Further, the tribunal said there is no evidence to show that adverts were placed in any newspaper and no notices were placed.

“The people who are affected by the project must have a say even the most feeble voice they may have, the public participation in second stage was not existent.” the held.

The procedure was not followed, Nema never supervised AMU to ensure that every regulation was followed.

“Would the members have supported the projects if they know about effects on human health, damage of flora and fauna, immature deaths and even caused adverse effects on forests? There might be ways to mitigate the same, however, the residents ought to have been notified of these before a license was issued,” the tribunal ruled.

 “On radio announcements, they were done once a week. No evidence to show that Radio Salam has a countrywide coverage. They ought to get comments beyond the project area as it ought to have had effects on other regions,” they ruled.

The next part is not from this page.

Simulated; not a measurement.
{"formula": "FeF3", "space_group": "P6/mmm", "property": "magnetic ground state among collinear orders", "method": {"name": "r²SCAN+U (U = 2.5 eV on Fe)", "program": "dft", "known_error": "On oxides and halides with a U in our tests, it told rightly whether a magnet has a net moment or is an antiferromagnet in 158 of 184, missed measured ordered moments by 0.3 μB on average, and gave an order to 10 of 11 that really have none. Its competing phases and elements may have used any of our builds. Put on one zero, their energies agreed within 0.13 meV per atom in nine of ten, but about one magnetic run in fifty ended in another state."}, "notes": ["The moments are spins alone, and a site's is that within a sphere whose radius is about 0.4 of its atom's shortest bond.", "A label such as F2 counts that element's sites, in the structure's order.", "In our tests on five chlorides and bromides, the gap in r²SCAN with a U was up to 1.5 eV too narrow. We have tested no fluoride, whose gap may be several eV too narrow."], "caution": "Some of these results are doubtful; see the notes after them.", "structure": {"cell": {"a": 7.472, "c": 3.858}, "sites": [["Fe", "3f", 0.5, 0, 0], ["F", "3g", 0.5, 0, 0.5], ["F", "6l", 0.2117, 0.4234, 0]], "relaxed_in": "r²SCAN+U (U = 2.5 eV on Fe)", "starting_structure": "a calculated one from the Open Quantum Materials Database"}, "values": {"magnetic_order": "antiferromagnetic", "kind_of_order_is_decided_in_this_method": true, "net_moment_μB_per_formula_unit": 0.0, "site_moments_μB": {"Fe": [4.09, -4.09], "F2": [0.15, -0.15, 0.0]}, "list_of_orders": [{"order": "the ground state's order (spins opposed in 2/3 of the Fe–Fe pairs at 3.74 Å, all at 3.87 Å and 1/3 at 6.48 Å)", "energy_meV_per_magnetic_atom": -122}, {"order": "spins opposed in 2/3 of the Fe–Fe pairs at 3.74 Å, all at 3.87 Å and 2/3 at 6.48 Å", "energy_meV_per_magnetic_atom": -122}, {"order": "spins opposed in 2/3 of the Fe–Fe pairs at 3.74 Å, none at 3.87 Å and 1/3 at 6.48 Å", "energy_meV_per_magnetic_atom": -65}, {"order": "spins opposed in 2/3 of the Fe–Fe pairs at 3.74 Å, none at 3.87 Å and 2/3 at 6.48 Å", "energy_meV_per_magnetic_atom": -64}, {"order": "parallel spins", "energy_meV_per_magnetic_atom": 0}]}, "ground_state": {"method": "r²SCAN+U", "program": "dft", "energy_above_hull_meV_per_atom": 19}, "notes_on_the_results": {"notes": ["By their coarse meshes of k-points, the list's energies can be several meV off.", "The crystal lies 19 meV per atom above another structure of this formula, a measured one (COD 1000476) in space group R-3c.", "Spins are opposed in 2/3 of the Fe–Fe pairs at 3.74 Å and in all at 3.86 Å. The pairs that F bridges at over 140° are Fe–F–Fe at 3.74 Å (150°), 2/3 opposed; and Fe–F–Fe at 3.86 Å (180°), all opposed.", "This is the lowest state found from seven collinear starts. The list's distances and energies, per Fe, are from rougher runs with fewer k-points, on the structure relaxed from parallel spins. With the two compared states relaxed and with the full k-points, this state lies 124 meV per Fe below parallel spins. The list leaves out further states, from −61 up.", "By our own fit to the orders' energies, the Fe–Fe pairs at 3.74 Å favour opposed spins, yet this order has 1/3 of them parallel. So a non-collinear order, which this search leaves out, is likely to be lower."]}}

It was the view of the tribunal that the minutes of the minutes were post-dated in order to show that the meeting were held earlier than the date indicated.

“This confused approach made the process unfair and it was hurried to meet the respondents set goal or just to lock out the public,” they ruled.

They were also accused of not submitting the proper location details and designs of the project. This lack of specific of information gave the tribunal and as well as the public a hard time to determine its effects of the fragile sea shore.

In the case, Save Lamu had challenged the Lamu Coal Project arguing that Nema illegally approved a project that will have a negative impact on the County’s air quality with adverse impacts on human health and biodiversity.